A scene from BORDERS & CROSSINGS. Photo by Caleb Femi.

Borders & Crossings
January 7-10 (Running Time: 60 Minutes)
Select Live Performances Online
By Inua Ellams (U.K.)
Produced by Fuel

Born to a Muslim father and a Christian mother against a backdrop of sectarian violence, Inua Ellams left Nigeria for England in 1996 aged 12, moved to Ireland for three years, before returning to London. An award-winning poet, performer, playwright, graphic artist, and designer, Inua returns to the theme of migration in his work, exploring his own life experiences and wider global and political questions. BORDERS & CROSSINGS is an opportunity to get to know Inua and hear some of his poetic and dramatic work on this theme, live and online from London.

A scene from DISCLAIMER. Photo by Maria Baranova.

January 7-11, 14-17 (Running Time: 60 Minutes)
Select Live Performances Online
Written by Tara Ahmadinejad
Created by Piehole (U.S.)

On a seemingly perpetual brink of war with Iran, Chef Nargis hosts a cooking class aimed to prevent the unthinkable.
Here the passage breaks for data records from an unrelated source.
First-principles data

compound & symmetry & case & method & remark & result & observed \\
\hline
ordered CdSnS$_{1.5}$Te$_{0.5}$ & Cm, #8 & - & GGA-PBEsol & - & reflectance at 589 nm 49.21 %; refractive index at 589 nm 3.756; extinction coefficient at 589 nm 2.639; refractive index at 193 nm 1.240; extinction coefficient at 193 nm 1.817 & - \\
CsCl-type RuTi & - & +6.75% shear, axes [110] and [001] & AM05 & - & reflectance at 589 nm 61.00 %; refractive index at 589 nm 5.618; extinction coefficient at 589 nm 3.718; refractive index at 193 nm 0.869; extinction coefficient at 193 nm 2.885 & - \\
Zr2AuAl3 & R-3m & - & r²SCAN & - & reflectance at 589 nm 50.85 %; refractive index at 589 nm 3.389; extinction coefficient at 589 nm 2.884; refractive index at 193 nm 1.390; extinction coefficient at 193 nm 2.756 & - \\
Ni$_{2}$CaAs$_{2}$ & P4/nmm, #129 & - & GGA-PBEsol & - & reflectance at 589 nm 45.27 %; refractive index at 589 nm 1.862; refractive index at 193 nm 2.289; extinction coefficient at 193 nm 2.125 & - \\
CrRh2Pb & I4/mmm & +1% biaxial strain in the (001) plane & r²SCAN & - & reflectance at 589 nm 61.76 %; refractive index at 589 nm 3.806; extinction coefficient at 589 nm 4.088; refractive index at 193 nm 1.526; extinction coefficient at 193 nm 1.959 & - \\
Co$_{8}$WTiTa$_{2}$ & P$\bar{4}$m2, #115 & under 4 GPa pressure & N12 & - & reflectance at 589 nm 60.22 %; refractive index at 589 nm 3.028; extinction coefficient at 589 nm 3.772; refractive index at 193 nm 0.915; extinction coefficient at 193 nm 2.469 & - \\
GaB4P4Sb & Imm2 & - & GGA-PBEsol & - & reflectance at 589 nm 31.62 %; refractive index at 589 nm 3.566; extinction coefficient at 589 nm 0.107; refractive index at 193 nm 1.750; extinction coefficient at 193 nm 3.273 & - \\
Cu$_{2}$MgCaP$_{2}$ & P$\bar{3}$m1, #164 & - & r²SCAN & - & reflectance at 589 nm 42.13 %; refractive index at 589 nm 4.367; extinction coefficient at 589 nm 1.174; refractive index at 193 nm 1.563; extinction coefficient at 193 nm 1.894 & - \\
Pd5PbP & P4/mmm & - & TM & - & reflectance at 589 nm 60.86 %; refractive index at 589 nm 2.845; extinction coefficient at 589 nm 3.780; refractive index at 193 nm 1.576; extinction coefficient at 193 nm 1.685 & - \\
ordered Sr$_{0.5}$Ca$_{0.5}$RuO$_{3}$ & P4/mmm, #123 & - & GGA-PBEsol & doubtful & reflectance at 589 nm 11.79 %; refractive index at 589 nm 1.987; extinction coefficient at 589 nm 0.298; refractive index at 193 nm 1.917 & - \\
Nb6Cr2Sn & Imm2 & +3% biaxial strain in the (001) plane & rMS-RPBEl & - & reflectance at 589 nm 60.41 %; refractive index at 589 nm 3.658; extinction coefficient at 589 nm 3.906; refractive index at 193 nm 1.019; extinction coefficient at 193 nm 2.668 & - \\
WV$_{2}$HfO$_{10}$ & P4, #75 & under 10 GPa pressure & r²SCAN & doubtful: two programs disagree under PBEsol & reflectance at 589 nm 21.43 %; extinction coefficient at 193 nm 1.101 & - \\
NiIn2O4 & Imma & - & GGA-PBEsol & - & reflectance at 589 nm 18.56 %; refractive index at 589 nm 2.442; extinction coefficient at 589 nm 0.381; refractive index at 193 nm 1.698; extinction coefficient at 193 nm 0.694 & - \\
Hf2IrRhPd2Ga2 & P-4m2 & - & GGA-PBEsol & - & reflectance at 589 nm 41.30 %; refractive index at 589 nm 2.901; extinction coefficient at 589 nm 2.133; refractive index at 193 nm 1.539; extinction coefficient at 193 nm 2.248 & - \\
SrCoCdGa2 & P4/mmm & on the lattice of SrCoZnGa2 & TM & - & reflectance at 589 nm 52.28 %; refractive index at 589 nm 4.314; extinction coefficient at 589 nm 2.814; refractive index at 193 nm 1.076; extinction coefficient at 193 nm 1.990 & - \\
AuAgS$_{2}$ & C2/m, #12 & - & r²SCAN+D3(BJ) & - & reflectance at 589 nm 43.67 %; refractive index at 589 nm 2.950; extinction coefficient at 589 nm 2.312; refractive index at 193 nm 1.938; extinction coefficient at 193 nm 2.047 & - \\
BiSn$_{2}$Cu$_{6}$Sb & P$\bar{6}$m2, #187 & - & r²SCAN & - & reflectance at 589 nm 74.44 %; refractive index at 589 nm 1.823; refractive index at 193 nm 0.866; extinction coefficient at 193 nm 2.081 & - \\
ordered In$_{0.375}$Ga$_{0.625}$As$_{0.875}$Sb$_{0.125}$ & Pm, #6 & - & LAK & - & reflectance at 589 nm 35.36 %; refractive index at 589 nm 3.858; refractive index at 193 nm 1.318; extinction coefficient at 193 nm 2.519 & - \\
RuAl2 & I4/mmm & -2% uniaxial strain along [110] & GGA-PBEsol & - & reflectance at 589 nm 44.72 %; refractive index at 589 nm 4.846; extinction coefficient at 589 nm 0.944; refractive index at 193 nm 2.236; extinction coefficient at 193 nm 2.873 & - \\
RuNb$_{2}$ & I4/mmm, #139 & - & SCAN+rVV10 & - & reflectance at 589 nm 58.27 %; refractive index at 589 nm 4.431; extinction coefficient at 589 nm 3.602; refractive index at 193 nm 1.070; extinction coefficient at 193 nm 3.015 & - \\
La$_{5}$As$_{4}$Bi & I4/mmm, #139 & uniaxially strained by -2% along [110] & GGA-PBEsol & - & reflectance at 589 nm 35.11 %; refractive index at 589 nm 3.127; extinction coefficient at 589 nm 1.498; refractive index at 193 nm 1.282; extinction coefficient at 193 nm 2.331 & - \\
BiNiPbF & P4/nmm, #129 & uniaxially strained by -0.75% along [001] & GGA-PBEsol & - & reflectance at 589 nm 48.88 %; refractive index at 589 nm 2.851; extinction coefficient at 589 nm 2.735; refractive index at 193 nm 1.018; extinction coefficient at 193 nm 1.946 & - \\
niobium metal & Im$\bar{3}$m, #229 & under biaxial strain of +0.8% in the (110) plane & GGA-PBEsol & - & reflectance at 589 nm 55.69 %; extinction coefficient at 589 nm 3.317; refractive index at 193 nm 0.733; extinction coefficient at 193 nm 2.715 & unstrained Nb (Im-3m): refractive index = 2.83 (at 632.8 nm) \\
RuCuCo & Pmm2 & - & r²SCAN & - & reflectance at 589 nm 66.23 %; refractive index at 589 nm 3.837; extinction coefficient at 589 nm 4.695; refractive index at 193 nm 1.166; extinction coefficient at 193 nm 2.079 & - \\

Without a clear path, she hopes that some good ole fashioned empathy might do the trick, in the face of the ever palpable doom and destruction. Inspired by a real-life Iranian-New-Year-themed murder mystery party hosted by collaborative collective Piehole member Tara Ahmadinejad, DISCLAIMER examines identity and fear, the stakes of cultural (mis)representation, the quest for presence, and the seductiveness of murder mysteries.
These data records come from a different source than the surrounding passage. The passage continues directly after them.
Calculated properties

clean W(110), reaction Hf(NMe2)4 → Hf(NMe2)3* + NMe2* (Hf(NMe2)4 = tetrakis(dimethylamido)hafnium) at a full inhibitor layer of methanethiol (bound by MeSH → CH3S* + ½ H2; 8.1 per nm²), less one molecule per cell,, 1.48 nm² surface unit cell, gas-phase pressure of 10 Pa; transition-state theory on rev-vdW-DF2//r2SCAN+rVV10 (remark: not checked against measurements; a higher saddle may lie on the way; an unconfirmed saddle; the inhibitors move aside, over an unknown barrier; the reference layer relaxed to a lower form; with estimated vibrations); log10 of the surface reaction rate constant relative to the adsorbed state, k in s⁻¹, T = 250 °C: -25.4
5-atom Al cluster on TiN(111) terminated by a complete NH layer at the positions of the next N layer, lowest-energy structure found, unreacted with the surface; RPBE (remark: the same calculation in r2SCAN+rVV10 missed its lab check; an idealized termination); binding energy per atom relative to isolated adatoms (positive = bound): -0.14 eV; detachment energy of one atom to an isolated adatom: -0.27 eV; per-atom energy with the bulk metal as zero: 0.47 eV; E_b/n relative to isolated gas-phase atoms (positive = bound): 2.69 eV; fragmentation energy into adsorbed clusters of 3 and 2 atoms: 0.12 eV
a-In–Ga–Zn–O with cation ratio In:Ga:Zn = 5:1:3, O atom (bonded to 2 In and 2 Zn; 3.83 Å from the defect) at interstitial H (charge -1; as a hydroxyl; nearest metals Zn at 2.4 Å, Ga at 2.5 Å, In at 2.6 Å, In at 2.7 Å and In at 2.8 Å); LAK on r2SCAN geometries (remark: such values missed their lab check; a learned potential made the glass; metals trap two of the electrons, and in HSE06 such forms are almost never as stable as charge +1); NQCC C_Q for ¹⁷O: 1.66 MHz
O vacancy near an interface of the Hf0.5Zr0.5O2/SiO2/Si(001) stack, 1.7 Å into the amorphous SiO2 from interface 3, the second interface of SiO2 with Hf0.5Zr0.5O2, at a site bonded to 2 Si; hybrid DFT (HSE06) (remark: one site in one model; one charge is only metastable; this method missed its lab check; includes rebonding); ΔQ (+1/0): 10.4 amu^½ Å
alpha-quartz SiO2 (P3221), As on Si's site, charge 0, spin 1/2, about C2 symmetry, nucleus: O with 1 Si at 1.63 Å and 1 As at 1.74 Å, 1.74 Å from the atom with the most spin, mean of 2 alike; r2SCAN on HSE06 geometries (remark: this charge is never the stable one); ¹⁷O C_Q: -7.67 MHz; ∫(ρ↑ − ρ↓) dV over the atom's Voronoi cell: 0.040 electrons
the gas-phase reaction Al(CH3CH(CH3)O)(N(CH3)2)2 → Al(N(CH3)2)2 + CH3CH(CH3)O; a collision-limit estimate on PBE0-D3(BJ) with Lindemann falloff (remark: not checked against measurements); common logarithm of an upper bound to k in s⁻¹ at 300 °C, N2 bath gas at 100 Pa: -21.8
wurtzite-structure AlN containing 8.33 at.% calcium and 8.33 at.% silicon relative to total cations, (0001) film, ε_xx = ε_yy = +2%, single SQS cell (Al40Ca4Si4N48); r2SCAN+rVV10 (remark: not checked against measurements); a-axis lattice constant: 3.204 Å; lattice constant c: 4.964 Å
an O vacancy holding two H in amorphous In-Ga oxide (In:Ga = 2:1); HSE06 (relaxed in HSE06) (remark: a learned potential made the glass; not checked against measurements; only 4 of 8 sites gave a value); site-to-site variation (standard deviation) of the reaction energy per H, vacancy (q = 0) filled from H2 gas to give the filled vacancy (q = 0), Fermi level at CBM: 0.20 eV
cubic TiC (Fm-3m), interstitial Ag (Ag_i); RPBE on r2SCAN geometries (remark: not checked against measurements; it pushes an atom of C off its site); heat of solution of Ag from bulk silver: 7.40 eV
a-In–Ga–Zn–O with cation ratio In:Ga:Zn = 2:1:2, In atom (bonded to 5 O; to 6 O without the defect; 3.62 Å from the defect) at an O vacancy holding one H (charge -1; as H on metal; the missing O was bonded to 2 In and 2 Zn; nearest metals In at 2.2 Å, In at 2.2 Å, Zn at 2.5 Å, Zn at 2.9 Å and Zn at 3.0 Å); DFT (r2SCAN) (remark: not checked against measurements; a learned potential made the glass; it may ionize in a larger cell; metals trap two of the electrons, and in HSE06 such forms are almost never as stable as charge +1; includes a lasting rearrangement of the glass; without the cell's charged background, about 0.2 eV higher per unit of positive charge; with the core hole its sign may differ); initial-state contribution to the In 1s binding energy shift from the average over In atoms in the defect-free film: 0.01 eV; initial-state indium 1s core-electron binding energy minus that of the same atom without the defect: 0.01 eV
product complex of the gas-phase ligand exchange TiCpCl3 + BH3 → TiHCpCl2 + BH2Cl, 2S+1 = 1; r2SCAN-D4//ωB97X-D3(BJ) (remark: not checked against measurements); relative enthalpy at 298 K (vs. separated reactants): -69.2 kJ mol⁻¹
P–O scission by OH⁻(aq) in PO(OH)2-OPO(OH)2 (PSG cluster model), 1 M etchant, +3 explicit H2O, dissociative route; ωB97M-V/SMD//B3LYP-D4 (remark: this method missed its lab check); overall free-energy barrier ΔG‡ (25 °C, largest climb from the reactants or any earlier minimum): 110.9 kJ mol⁻¹; log10 of the Eyring rate constant per bond (s⁻¹) at 25 °C and 1 M etchant: -6.6
intralayer Fe interstitial in free-standing monolayer 1T-SnS2; hybrid DFT (HSE06) (remark: the same atoms are lower as another defect; may be a broken-symmetry spin state; such sites, shapes and spins missed their lab check); total spin magnetization for charge state 0: 2 Bohr magnetons
monoclinic GaAl7N8 (Cm), N-site P (PN), chemically ordered alloy, host site 2a with 3 Al/1 Ga coordination, d_avg = 1.91 Å, Δμ = 0 relative to the pure elements; r2SCAN with HSE06 band edges (remark: not checked against measurements); formation energy ΔE_f with the Fermi level at the center of the bandgap: 4.23 eV; energetically most favorable charge state, Fermi level halfway between VBM and CBM: 0.00 e
hydroxylated monoclinic HfO2 (-111) facet with 2.3 terminal OH and 2.3 μ-OH groups per nm², C atom (bonded to 3 H and C; one of 4 alike) of intact adsorbed Hf(NEtMe)4, surface coverage 0.76 nm⁻²; HSE06 ΔSCF on r2SCAN+rVV10 geometries (remark: not checked against measurements); shift in C 1s binding energy from that of C bonded to 3 H and another C in tetrakis(ethylmethylamino)hafnium vapour: -0.49 eV
ligand redistribution Si(OCH3)4(g) + Si2H6(g) → SiH(OCH3)3(g) + CH3OSiH2SiH3(g); PW6B95-D3(BJ)//ωB97X-D3(BJ) (remark: not checked against measurements); enthalpy barrier at 298 K with respect to the free reactants on the singlet potential energy surface: 97.1 kJ mol⁻¹
native copper oxide modeled as Cu2O(100) with 5.6 bridging OH nm⁻², reaction O-H* + MoF6 → O-MoF5* + HF, 1.43 nm² surface unit cell, gas-phase pressure of 10 Pa; transition-state theory on optB88-vdW//r2SCAN+rVV10 (remark: r2SCAN+rVV10 missed its lab check on sticking probabilities; a spin crossing wasn't calculated; a structure isn't fully relaxed; an electron probably moves on adsorption; the adsorbed molecule is an ion); Arrhenius activation energy of the reaction from the adsorbed state at 250 °C: 0.61 eV; log10 of the surface reaction rate constant relative to the adsorbed state, k in s⁻¹, T = 250 °C: 5.8
3C-SiC (F-43m), Pb on C's site; hybrid DFT (HSE06); max. stable charge state q: 3 e; lowest value of q among the stable charge states: 0.00 e
gaseous AlH2(CF3), name: dihydrido(trifluoromethyl)aluminium; ωB97M-V//ωB97X-D3(BJ); cation energy change on optimisation from the neutral molecule's geometry (cation isomerises): -1.65 eV; negative-ion energy change on relaxing from the neutral's geometry: -0.37 eV
gaseous Se2, name: diselenium; r2SCAN-D4//ωB97X-D3(BJ) (remark: not checked against measurements); ionisation energy (vertical): 9.02 eV; AIE: 9.00 eV; electron affinity (vertical): 1.65 eV; vertical detachment energy (VDE) of the anion: 1.89 eV
decomposition of the NO adsorbate to N and O adatoms on ruthenium (10-11); harmonic transition-state theory on optB88-vdW//rev-vdW-DF2 (remark: the same calculation in rev-vdW-DF2 missed its lab check on barriers); log₁₀ of the forward rate constant k_f (s⁻¹) at 200 °C: 12.0; log₁₀ of the forward rate constant k_f (s⁻¹) at 300 °C: 12.2; log₁₀ of the forward rate constant k_f (s⁻¹) at 400 °C: 12.3; log10(k_rev/s⁻¹) at 300 °C, per site at unit coverages: -7.3
gaseous Cu(nacnac)(SMe2), nacnac: N,N'-dimethyl-2,4-pentanediiminato; PBE0-D3(BJ); permanent dipole moment: 3.23 D; HOMO energy, E_HOMO: -4.77 eV; theoretical HOMO-LUMO separation: 4.41 eV; ZPVE: 711.3 kJ mol⁻¹; standard molar entropy at 298 K: 570 J/(mol K); harmonic IR peak position of the most intense band: 1541 cm⁻¹
amorphous ternary oxide containing gallium and zinc in a mole ratio of 1 to 5, Zn atom (bonded to 4 O at 1.95 to 2.04 Å), melt-quench model no. 1, without defects; r2SCAN with semicore states (remark: such values missed their lab check; a learned potential made the glass); ⁶⁷Zn quadrupolar coupling constant C_Q: 15.2 MHz
an isolated pair of neutral Au and Pb atoms, lowest electronic state found, spin-unrestricted; scalar-relativistic CCSD(T) (remark: unlike r2SCAN's); number of excess majority-spin electrons at a distance of 1.5 Å: 1
sapphire (Al2O3), Al-site Y (YAl); DFT (r2SCAN); number of unpaired spins in charge state +1: 1; number of unpaired spins in charge state 0: 0.0
solid ruthenium 2,4-pentanedionate (Ru(C5H7O2)3), molecular crystal, P21/c, Z = 4 (primitive cell), ordered model of the disordered structure; PBE0-D4//rev-vdW-DF2 (remark: the same calculation in rev-vdW-DF2 missed its lab check on differences between like compounds); static-lattice sublimation energy: 134.5 kJ mol⁻¹; enthalpy of sublimation at 298 K: 129.1 kJ mol⁻¹; DFT-D4 dispersion term in the electronic sublimation energy: 141.1 kJ mol⁻¹
SiClCH3/HfSi(210) adsorption system (Si-terminated surface, crystal axes chosen so that b < c < a); r2SCAN+rVV10//rev-vdW-DF2 (remark: the same calculation in rev-vdW-DF2 missed its lab check; some starts fell apart, so it may be short-lived); reaction energy of formation from gaseous CH4, SiH4, HCl and H2: -1.63 eV
the reaction Al(CH3)2* → Al(CH3)* + CH3* on Rh(211); rev-vdW-DF2; Al–C distance in the transition state, breaking bond: 2.67 Å; TS imaginary mode frequency with a frozen slab (absolute value): 96 cm⁻¹; q_ads(TS), net Bader charge: 1.20 e; ΔE_ZPE‡ for the forward reaction: -0.02 eV
the reactant complex of the gas-phase reaction Al(CH3CH(CH3)O)(CH3)2 + SiH(OSiH3)3 → Al(Si(OSiH3)3)(CH3CH(CH3)O)(CH3) + CH4, singlet; second reactant: a molecular model of a hydride; surface modeled: silica; ωB97M-V//ωB97X-D3(BJ) (remark: not checked against measurements); relative enthalpy at 298 K (vs. separated reactants): -96.0 kJ mol⁻¹
CH2CHC* → CHCHC* + H* on the Si-terminated TaSi2(10-12) surface; RPBE//rev-vdW-DF2 (remark: not checked against measurements; the surface itself rearranges); energy of reaction with all species adsorbed separately: -0.29 eV
gas-phase dissociation InMePh⁻ → InMe⁻ + Ph; ωB97M-V//ωB97X-D3(BJ) (remark: not checked against measurements); 0 K dissociation energy: 3.00 eV
wurtzite-structure AlN containing 16.7 at.% magnesium and 8.33 at.% tantalum relative to total cations, (0001) film, ε_xx = ε_yy = -3%, single SQS cell (Al36Mg8Ta4N48); DFT (LDA) (remark: the same calculation in r2SCAN+rVV10 missed its lab check); thickness-extensional coupling factor squared, k_t²: 4.8 %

Scene from the motown project. Photo by Joseph P Alvarado, edited by Lance Cain

the motown project
January 8-17 (Running Time: 60 Minutes)
Streaming On-Demand
By Alicia Hall Moran (U.S.)
Presented by Joe’s Pub

Musical traditions yearning for each other across race, class, and nation grace Alicia Hall Moran’s meditation on the Motown songbook – a cinematic, movement-based aria fusing Sugar Pie Honey Bunch with Mozart while Marvin Gaye’s lyrical pathos finds solemnity in Purcell. Featuring Thomas Flippin (guitar), Steven Herring (vocals), Barrington Lee (vocals), and Reggie Washington (bass) in collaboration with choreographer Amy Hall Garnerthe motown project reimagines Motor City poetics in a study of desire and infatuation only soul and opera embodied by one chanteuse could endure.

Devised Theater Working Group’s INCOMING!
January 6-17 (Running Time: 30 Minutes)
Streaming On-Demand
By The Devised Theater Working Group Cohort Members: Savon Bartley, Nile Harris, Miranda Haymon, Eric Lockley, Raelle Myrick-Hodges, Mia Rovegno, Justin Elizabeth Sayre, and Mariana Valencia

This year, The PubIic Theater’s Devised Theater Working Group was challenged to create individual digital expressions for a group compilation video: INCOMING! Immediate, made for the here and now, this 30-minute video will show short pieces from all eight members of this cohort.


Under the Radar Symposium: A Creative Summit returns on January 7 at 10:00am EST, a half-day event featuring conversations and panels about the field at this moment in time, as well as a keynote by spoken-word poet, educator, and performer Marc Bamuthi Joseph, who serves as the Vice President and Artistic Director of Social Impact at the John F. Kennedy Center for the Performing Arts.